One was my old schoolteacher and friend John Forster whose North Yorkshire funeral I attended last week. The other was world champion cyclist Beryl Burton who lived in the next block of flats to my Aunt Gladys and whose daughter, Denise, went to school with my cousin Ken.
John’s life was celebrated in a simple service in a packed Knaresborough church. Heading from there to his wake I spotted in a bookshop near where Beryl spent her later years Jeremy Wilson’s very fine new biography Beryl: In Search of Britain’s Greatest Athlete.
John and Beryl were born in 1937 and both were hugely respected in their respective communities. John spent most of his working life in Yorkshire schools. Beryl was little known in Britain outside its cycling community but was revered internationally for her phenomenal, man-beating achievements on road and track over three decades.

Both were modest figures leading quiet family lives and both, in different ways, were models and liberators for many.
In my case John was the English teacher who encouraged me to think of university and the wider world after teenage discouragement at the hands of a previous school head.

At his funeral were many whose confidence as pupils was likewise boosted by his empathy and enthusiasm. They were joined by others fired up for sport and literature in his very active retirement.
Beryl was the woman I saw in my schooldays pedalling around my West Yorkshire home town of Morley

with baby Denise behind her. Little did I know then that her young daughter – in time to become a champion cyclist herself – accompanied her and husband Charlie on 100-mile rides into the Dales and Pennines.

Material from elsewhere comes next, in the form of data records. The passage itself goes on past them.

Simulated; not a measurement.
{"material": "amorphous Al₅₃Si₂₈Li₁₁Sr₈ oxide", "nominal_atomic_percent": {"Al": 21.29, "Li": 4.42, "O": 59.84, "Si": 11.24, "Sr": 3.21}, "how_its_cells_were_made": "The learned potential PET-MAD-S 1.6 cooled 6 melts of about 101 atoms (starting temperature 3500 to 4200 K) at 96 to 120 K/ps, with its pressure corrected to DFT's, to 45% of their starting temperature, and then to 300 K in a few ps. VASP, in r²SCAN+rVV10 without spin, then relaxed each glass's atoms and volume at 0 K. Springs kept the hot anions from pairing. So fast a quench leaves more disorder than a real glass has, and the composition may really crystallise or unmix.", "cell": "Number 4 of 6. One cell's values scatter about the glass's.", "atoms_in_the_cell": {"Al": 21, "Li": 5, "O": 59, "Si": 11, "Sr": 3}, "structure": {"method": "A learned potential's quench, last relaxed in r²SCAN+rVV10 by our DFT code.", "cubic_cell_side_angstrom": 10.603, "positions_angstrom": {"Al": [[8.64, 3.26, 9.31], [1.88, 8.22, 4.03], [5.48, 7.36, 10.46], [9.83, 0.97, 5.6], [2.33, 5.22, 2.6], [4.66, 5.08, 1.61], [0.44, 2.93, 3.83], [8.73, 9.14, 7.38], [6.91, 6.87, 5.9], [2.35, 3.32, 6.43], [2.88, 0.66, 7.93], [7.66, 4.62, 4.37], [9.18, 6.18, 8.16], [10.58, 8.64, 9.65], [4.59, 1.92, 5.39], [10.13, 1.21, 8.11], [10.32, 2.33, 0.6], [9.2, 4.06, 2.22], [1.85, 1.56, 10.02], [9.93, 4.06, 6.01], [9.56, 7.21, 5.24]], "Li": [[2.3, 2.04, 2.08], [5.24, 9.84, 6.27], [7.08, 4.24, 0.78], [3.73, 5.38, 8.3], [2.55, 7.33, 1.03]], "O": [[0.15, 7.8, 0.61], [5.19, 4.2, 7.73], [4.49, 0.25, 4.67], [7.38, 9.72, 8.32], [0.33, 1.17, 4.31], [4.02, 1.35, 2.41], [4.09, 5.08, 3.31], [9.93, 4.33, 8.45], [7.55, 4.53, 2.61], [9.75, 7.92, 8.21], [8.23, 8.18, 6.04], [8.13, 6.39, 4.5], [5.39, 6.23, 9.18], [3.8, 3.57, 5.44], [9.27, 9.72, 10.12], [10.13, 5.54, 1.75], [7.12, 4.19, 9.45], [3.07, 5.4, 1.0], [0.94, 5.76, 9.88], [5.75, 6.36, 1.27], [5.4, 7.83, 6.16], [5.54, 2.81, 4.04], [3.79, 9.78, 7.94], [1.64, 8.93, 9.24], [9.61, 1.75, 9.67], [1.73, 3.61, 2.85], [3.05, 1.67, 6.54], [8.11, 1.12, 5.41], [3.6, 5.95, 5.73], [7.92, 2.15, 8.0], [2.01, 6.87, 2.98], [8.96, 3.57, 0.45], [8.01, 9.62, 2.29], [1.09, 3.2, 10.19], [1.22, 0.92, 8.49], [7.41, 6.01, 7.53], [9.01, 6.23, 10.0], [6.8, 0.12, 0.15], [0.1, 8.25, 4.39], [10.16, 2.34, 6.73], [3.28, 7.29, 7.84], [2.85, 8.42, 5.46], [9.55, 4.07, 4.15], [9.9, 5.87, 6.44], [3.96, 8.24, 10.25], [7.0, 8.22, 10.5], [1.03, 3.77, 5.41], [10.03, 2.48, 2.32], [9.85, 10.43, 7.0], [2.05, 4.19, 7.96], [7.92, 3.69, 5.93], [5.87, 1.72, 6.58], [6.69, 1.4, 2.26], [5.32, 9.74, 2.33], [3.45, 1.43, 9.45], [1.07, 1.07, 0.87], [6.05, 5.35, 5.07], [5.29, 3.44, 1.34], [2.64, 9.63, 3.06]], "Si": [[6.73, 10.45, 1.81], [10.34, 6.25, 0.32], [4.5, 4.91, 4.86], [7.43, 2.17, 6.43], [7.65, 9.58, 9.91], [4.05, 10.43, 3.16], [5.4, 2.32, 2.53], [6.27, 5.13, 8.42], [3.16, 8.57, 8.87], [3.8, 7.45, 6.28], [0.9, 4.37, 9.07]], "Sr": [[10.42, 10.18, 2.43], [7.88, 7.16, 2.05], [5.67, 2.05, 9.14]]}}, "density": {"method": "The volume that VASP's r²SCAN+rVV10 gave after the learned potential's quench.", "known_error": "It was 4% from the measured density (root mean square) in 45 oxide glasses and dense films.", "g_per_cm3": 2.95}, "thermal_conductivity": {"method": "Calculated by the harmonic theory of Allen and Feldman, in r²SCAN+rVV10 without spin, by our plane-wave PAW DFT code. That relaxed the cell's atoms again at its volume, to 0.003 eV/Å, and found its force constants by perturbation theory, at 500 eV and Γ. They were interpolated to 4×4×4 wavevectors, with the long-ranged forces of the Born charges. A mode's diffusivity sums its couplings to the others by the heat flux, and we gave that sum's delta function a Gaussian's standard deviation of 1.5 meV, which is four spacings of the lower half of the modes. The modes have Bose–Einstein statistics, and the structure is frozen at every temperature. Anharmonicity, the long free paths of sound waves, any electrons' heat and a film's interfaces are left out.", "known_error": "It usually reads low, and it failed its check on films. For about 55 bulk oxide glasses at room temperature, it gave a median 0.8 of the measured value, and 0.65 to 1.1 for eight in ten. About a quarter of those were measured as diffusivities, which we multiplied by our own heat capacities. For 19 oxide and nitride films the median was 0.8 too, but that range was 0.5 to 1.6, and it predicted the changes between one laboratory's films no better than assuming none. In–Zn and In–Ga–Zn oxides read 0.45 to 0.75, and no oxide of Hf or Zr could be checked. Other temperatures are nearly unchecked, and the cold values can be much lower still, as Si₃N₄'s was at 100 K.", "at_300_k_w_per_m_k": 1.01, "along_x_y_and_z_at_300_k_w_per_m_k": [1.03, 0.977, 1.01], "by_temperature_w_per_m_k": {"100 K": 0.431, "150 K": 0.643, "200 K": 0.803, "250 K": 0.92, "300 K": 1.01, "400 K": 1.12, "500 K": 1.19, "600 K": 1.23}}, "dielectric_response": {"method": "Perturbation theory in r²SCAN+rVV10 by our DFT code, on a shifted 2×2×2 mesh, with the ions' part from the harmonic modes at Γ. One soft mode can dominate that part in a cell.", "known_error": "These weren't themselves checked against measurements. In 356 oxide cells both constants were a median 2% above those of a method in VASP, whose static constant erred by about 25% against measured oxides. That one was 1.6 to 1.8 times too high for five of nine films with much La or Zr, and only 0.4 to 0.6 of the four highest measured constants, those of Nb₂O₅, SrTa₂O₆, LaLuO₃ and a bismuth borate.", "electronic_dielectric_constant": 2.61, "static_dielectric_constant": 7.78, "mean_born_charges_e": {"Al": 2.67, "Li": 1.09, "O": -1.74, "Si": 3.08, "Sr": 2.49}}, "run_times": ["r²SCAN+rVV10 relaxation, perturbation theory with a field and Allen–Feldman sums in our DFT code (99 atoms): 353 s on 16 vCPUs (AMD EPYC)."]}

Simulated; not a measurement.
{"formula": "Hf2ON2", "space_group": "P1", "property": "refractive index and optical absorption", "method": {"name": "r²SCAN by independent particles, moved to HSE06's gap, without excitons, local fields, phonons or spin–orbit coupling", "program": "dft", "known_error": "In our tests on 54 crystals with direct gaps over 1.2 eV, it missed the refractive index measured below the gap by 3% on average, while Abbe numbers were about a quarter too high, and absorption near the edge was often only half the measured."}, "notes": ["The onsets share the error of HSE06's gap. In our tests on 150 semiconductors to which it gave 1 to 4 eV, HSE06 missed the measured gap by 0.3 eV on average, and was up to about 1 eV too narrow in ionic ones.", "The remaining notes are on the crystal's structure and ground state.", "The gap in r²SCAN is typically 20 to 30% too narrow, by our tests."], "caution": "The crystal's structure or ground state is in some doubt; see the notes after the results.", "structure": {"cell": {"a": 8.682, "b": 8.699, "c": 8.715, "alpha": 109.53, "beta": 109.33, "gamma": 109.4}, "sites": [["Hf", "1a", 0, 0, 0], ["Hf", "1a", -0.0002, 0.5111, 0.5013], ["Hf", "1a", 0.0284, 0.7942, 0.2468], ["Hf", "1a", 0.2052, 0.2607, 0.4673], ["Hf", "1a", 0.2461, 0.4825, 0.2152], ["Hf", "1a", 0.2499, 0.9812, 0.7136], ["Hf", "1a", 0.2858, 0.76, 0.0416], ["Hf", "1a", 0.4604, 0.7224, 0.7481], ["Hf", "1a", 0.4809, 0.0028, 0.4947], ["Hf", "1a", 0.4975, 0.5075, 0.9864], ["Hf", "1a", 0.531, 0.2892, 0.2517], ["Hf", "1a", 0.7047, 0.2574, 0.9649], ["Hf", "1a", 0.7442, 0.038, 0.2831], ["Hf", "1a", 0.7493, 0.5411, 0.7844], ["Hf", "1a", 0.7924, 0.7573, 0.5341], ["Hf", "1a", 0.9746, 0.2288, 0.7531], ["O", "1a", 0.2227, 0.7429, 0.7688], ["O", "1a", 0.268, 0.2372, 0.2302], ["O", "1a", 0.5278, 0.5605, 0.2809], ["O", "1a", 0.7193, 0.9547, 0.4807], ["O", "1a", 0.7272, 0.7833, 0.7663], ["O", "1a", 0.7429, 0.2796, 0.7303], ["O", "1a", 0.7745, 0.271, 0.2263], ["O", "1a", 0.9627, 0.2515, 0.0191], ["N", "1a", 0.0025, 0.2791, 0.5441], ["N", "1a", 0.0335, 0.7725, 0.9813], ["N", "1a", 0.037, 0.0208, 0.7711], ["N", "1a", 0.2239, 0.4723, 0.9564], ["N", "1a", 0.2329, 0.5185, 0.4636], ["N", "1a", 0.261, 0.7389, 0.2733], ["N", "1a", 0.2726, 0.0588, 0.5146], ["N", "1a", 0.454, 0.2368, 0.974], ["N", "1a", 0.4671, 0.4638, 0.7256], ["N", "1a", 0.4903, 0.0495, 0.2664], ["N", "1a", 0.5128, 0.9741, 0.738], ["N", "1a", 0.5411, 0.7812, 0.0308], ["N", "1a", 0.7557, 0.496, 0.5317], ["N", "1a", 0.7708, 0.5379, 0.0422], ["N", "1a", 0.9521, 0.0007, 0.2223], ["N", "1a", 0.9842, 0.7344, 0.4539]], "relaxed_in": "r²SCAN", "starting_structure": "a calculated one from the Materials Project"}, "values": {"refractive_index_at_long_wavelengths": 2.49, "electronic_permittivity": 6.2, "refractive_index_at_589_nm": 2.59, "refractive_index_at_589_nm_by_polarisation": {"at 38° from a": 2.57, "at 17° from c": 2.6, "at 28° from b": 2.61}, "birefringence_at_long_wavelengths": 0.035, "birefringence_at_589_nm": 0.042, "abbe_number": 20, "onset_of_direct_absorption_at_1_per_μm_eV": 3.6, "onset_above_band_gap_eV": 0.57, "onset_of_direct_absorption_at_10_per_μm_eV": 4.16, "direct_absorption_at_589_nm_per_μm": 0, "efficiency_of_an_ideal_solar_cell_0.5_μm_thick_by_direct_absorption_percent": 1.3}, "ground_state": {"method": "r²SCAN", "program": "dft", "energy_above_hull_meV_per_atom": 11, "magnetic_order": "none"}, "notes_on_the_results": {"notes": ["Every transition is moved up by 0.74 eV, which makes the least direct gap 3.17 eV, as in HSE06. The band gap in HSE06 is 3.03 eV, and without phonons nothing is absorbed between the two.", "The transition across r²SCAN's least direct gap, at Γ, is weak: its Kane energy 2|p|²/m is 0.02 eV, as a mean over polarisations. The first transition at that point whose mean Kane energy is 1 eV or more lies 1.51 eV higher.", "Direct absorption that is under 1 per μm, but can still matter in a thick piece, begins at the least direct gap of 3.17 eV.", "Some polarisation reaches 1 per μm at 3.45 eV, and at 3.72 eV all of them do, a spread of 0.27 eV. The first polarisation lies at 23° from b and the last at 16° from a, 61° apart.", "Up to 10 eV, the mean ε₂, smoothed by 0.1 eV, has a peak of 7.4 at 5.2 eV.", "Sunlight (AM1.5G) offers 1.7 mA/cm² above the band gap of 3.03 eV, of which a film 500 nm thick on a mirror, with no reflection at its front, absorbs 0.5 by direct transitions. With only the radiative loss of a perfect absorber with that gap, a film's efficiency would be 1.3%.", "The remaining notes are on the crystal's structure and ground state.", "The crystal lies 11 meV per atom above another structure of this formula, one from the Materials Project in space group P1 too but with its atoms arranged differently."]}, "run_times": {"this_property": ["HSE06 single point with band energies (40 atoms, 3×3×3 k-mesh, bands at 9 k-points): 4.1 min on 32 vCPUs (Intel Xeon).", "r²SCAN single point with independent-particle optics (40 atoms, 48 k-points, 464 bands, k·p interpolation between the k-points): 4.1 min on 16 vCPUs (Intel Xeon).", "r²SCAN single point with independent-particle optics (40 atoms, 48 k-points, 1 k-point for the optics, 135 empty bands): 81 s on 16 vCPUs (AMD EPYC).", "Together these used 3.7 vCPU-hours."]}}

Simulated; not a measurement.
{"formula": "C14H7N4O12Rb", "space_group": "P-1", "property": "band gap", "method": {"name": "HSE06, without phonons or spin–orbit coupling, but for the values that name the coupling", "program": "dft", "known_error": "In our tests on 150 semiconductors to which it gave 1 to 4 eV, HSE06 missed the measured gap by 0.3 eV on average, and was up to about 1 eV too narrow in ionic ones."}, "notes": ["HSE06's band edges were sought on its k-mesh, at points where the ground state's bands lie at or near their edges, and where its own levels pointed to a narrower gap. So a place that symmetry doesn't fix is usually taken from those bands, and is only rough.", "Coordinates of k are in the reciprocal axes of the conventional cell."], "values": {"band_gap_eV": 3.59, "gap_type": "indirect, but nearly direct", "valence_top_at": "zone-boundary point k = (0.5, 0, 0)", "conduction_bottom_at": "near k = (0.1, 0.18, −0.17)", "least_direct_gap_eV": 3.61, "least_direct_gap_at": "zone-boundary point k = (0.5, 0.5, 0)", "band_gap_with_spin_orbit_eV": 3.59}, "structure": {"cell": {"a": 9.187, "b": 9.38, "c": 11.234, "alpha": 69.32, "beta": 84.05, "gamma": 69.27}, "sites": [["Rb", "2i", 0.0967, 0.2364, 0.1334], ["C", "2i", 0.021, 0.4177, 0.7836], ["C", "2i", 0.0407, 0.3022, 0.6096], ["C", "2i", 0.1108, 0.3062, 0.7118], ["C", "2i", 0.1204, 0.1884, 0.5524], ["C", "2i", 0.2614, 0.2016, 0.7512], ["C", "2i", 0.2689, 0.0795, 0.5911], ["C", "2i", 0.2884, 0.5373, 0.9766], ["C", "2i", 0.3373, 0.0908, 0.69], ["C", "2i", 0.3686, 0.6209, 0.2817], ["C", "2i", 0.3705, 0.7196, 0.1574], ["C", "2i", 0.4005, 0.582, 0.76], ["C", "2i", 0.4022, 0.4783, 0.8848], ["C", "2i", 0.4846, 0.675, 0.0738], ["C", "2i", 0.4857, 0.4711, 0.3207], ["O", "2i", 0.0871, 0.423, 0.8722], ["O", "2i", 0.0798, 0.714, 0.595], ["O", "2i", 0.1106, 0.0671, 0.4086], ["O", "2i", 0.1213, 0.5027, 0.252], ["O", "2i", 0.1333, 0.8989, 0.1833], ["O", "2i", 0.2036, 0.6792, 0.9482], ["O", "2i", 0.2517, 0.9694, 0.0068], ["O", "2i", 0.2961, 0.4257, 0.0877], ["O", "2i", 0.3744, 0.4162, 0.5172], ["O", "2i", 0.4096, 0.7624, 0.5076], ["O", "2i", 0.4398, 1.0024, 0.1871], ["O", "2i", 0.44, 0.1176, 0.3233], ["N", "2i", 0.0447, 0.1803, 0.448], ["N", "2i", 0.243, 0.8735, 0.1122], ["N", "2i", 0.497, 0.9825, 0.729], ["N", "2i", 0.4836, 0.3669, 0.4525], ["H", "2i", 0.075, 0.6141, 0.4238], ["H", "2i", 0.2153, 0.4673, 0.1563], ["H", "2i", 0.3173, 0.2059, 0.8292], ["H", "2i", 0.2804, 0.6596, 0.3457], ["H", "2i", 0.3285, -0.0085, 0.5455], ["H", "2i", 0.3121, 0.7008, 0.7274], ["H", "2i", 0.482, 0.756, 0.9772]], "relaxed_in": "r²SCAN+rVV10", "starting_structure": "a measured one from the Crystallography Open Database"}, "ground_state": {"method": "r²SCAN+rVV10", "program": "dft", "energy_above_hull_meV_per_atom": 505, "band_gap_eV": 2.32, "magnetic_order": "none"}, "notes_on_the_results": {"notes": ["Spin–orbit coupling doesn't change the gap in r²SCAN on this structure, and so is taken not to change HSE06's.", "The remaining notes are on the crystal's structure and ground state.", "Its volume ends 8% smaller than in the measured structure from which it began. The calculation leaves out thermal and zero-point expansion."]}, "run_times": {"this_property": ["HSE06 single point with band energies (76 atoms, 8 k-points, bands at 6 k-points): 43 s on 32 vCPUs (AMD EPYC).", "r²SCAN single point, 2 runs (76 atoms): 9 s (12 k-points) and 35 s (48 k-points) on 16 vCPUs (AMD EPYC).", "r²SCAN single point with band energies, 3 runs (76 atoms, 12 k-points): from 20 s (bands at 15 k-points) to 50 s (bands at 94 k-points) on 16 vCPUs (AMD EPYC), summing to 1.9 min.", "r²SCAN+SOC single point with band energies (76 atoms, 12 k-points, with a search for the band edges over many further k-points): 45 s on 16 vCPUs (AMD EPYC).", "Together these used 77 vCPU-minutes.", "Of these, the runs added for a study of the band edges with spin–orbit coupling (methods run: r²SCAN, r²SCAN+SOC) used 54 vCPU-minutes.", "A calculation may also rest on runs that weren't added for it."]}}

Only after Maxine Peake’s radio and theatre productions did I learn that Beryl had been warned off energetic exercise after chronic childhood illness had kept her away from school for two years.
Wilson’s carefully researched and thoughtful book tells us much more about that and reflects on the coincidence of early trauma with supreme sporting achievement.

John, as a dutiful, inspiring teacher also committed in retirement to the development and enrichment of his community, may never have a biographer. But the difference he made to many lives contrasts with the PR-puffed lives of “celebrities”.
Only in recent years has the remarkable life of Beryl, who died in 1996 after an amateur career battling the sexist prejudices of the cycling authorities, been told to those outside the world of cycling. Peake is to be thanked for largely initiating this interest, first with her radio play Beryl: A Love Story on Two Wheels.
Wilson has greatly added to our understanding by interviewing Charlie Burton, her lifelong support and mechanic, Denise and other members of Beryl’s family, plus many of her cycling rivals and friends.
He also convincingly shows how Beryl’s record-smashing achievements in her low, tight-profile style would be even more impressive riding with today’s bikes and equipment.

She and John, who was married to another Yorkshire-born Beryl, shared other qualities. Beryl said she cycled to win. John’s daughter Sally told the congregation that he hated jogging but loved running. His son Michael told how in a needle tennis match John urged him to play the point.
Beryl was a hard-working, hard-training world champion who never earned a penny for her efforts. When as a youngster I saw her in Morley, she worked on the local rhubarb farm of another high-performing amateur cyclist Nim Carline. Towards the end of her life she gave this TV interview while continuing to stretch and bend picking raspberries, a working routine she claimed help her stay low on the drop handlebars.
John continued playing tennis and golf late into his long and vibrant life. Beryl died on her bike delivering invitations to her 59th birthday party. The memory of their modesty in achievement and their inspirational influence on others lives on.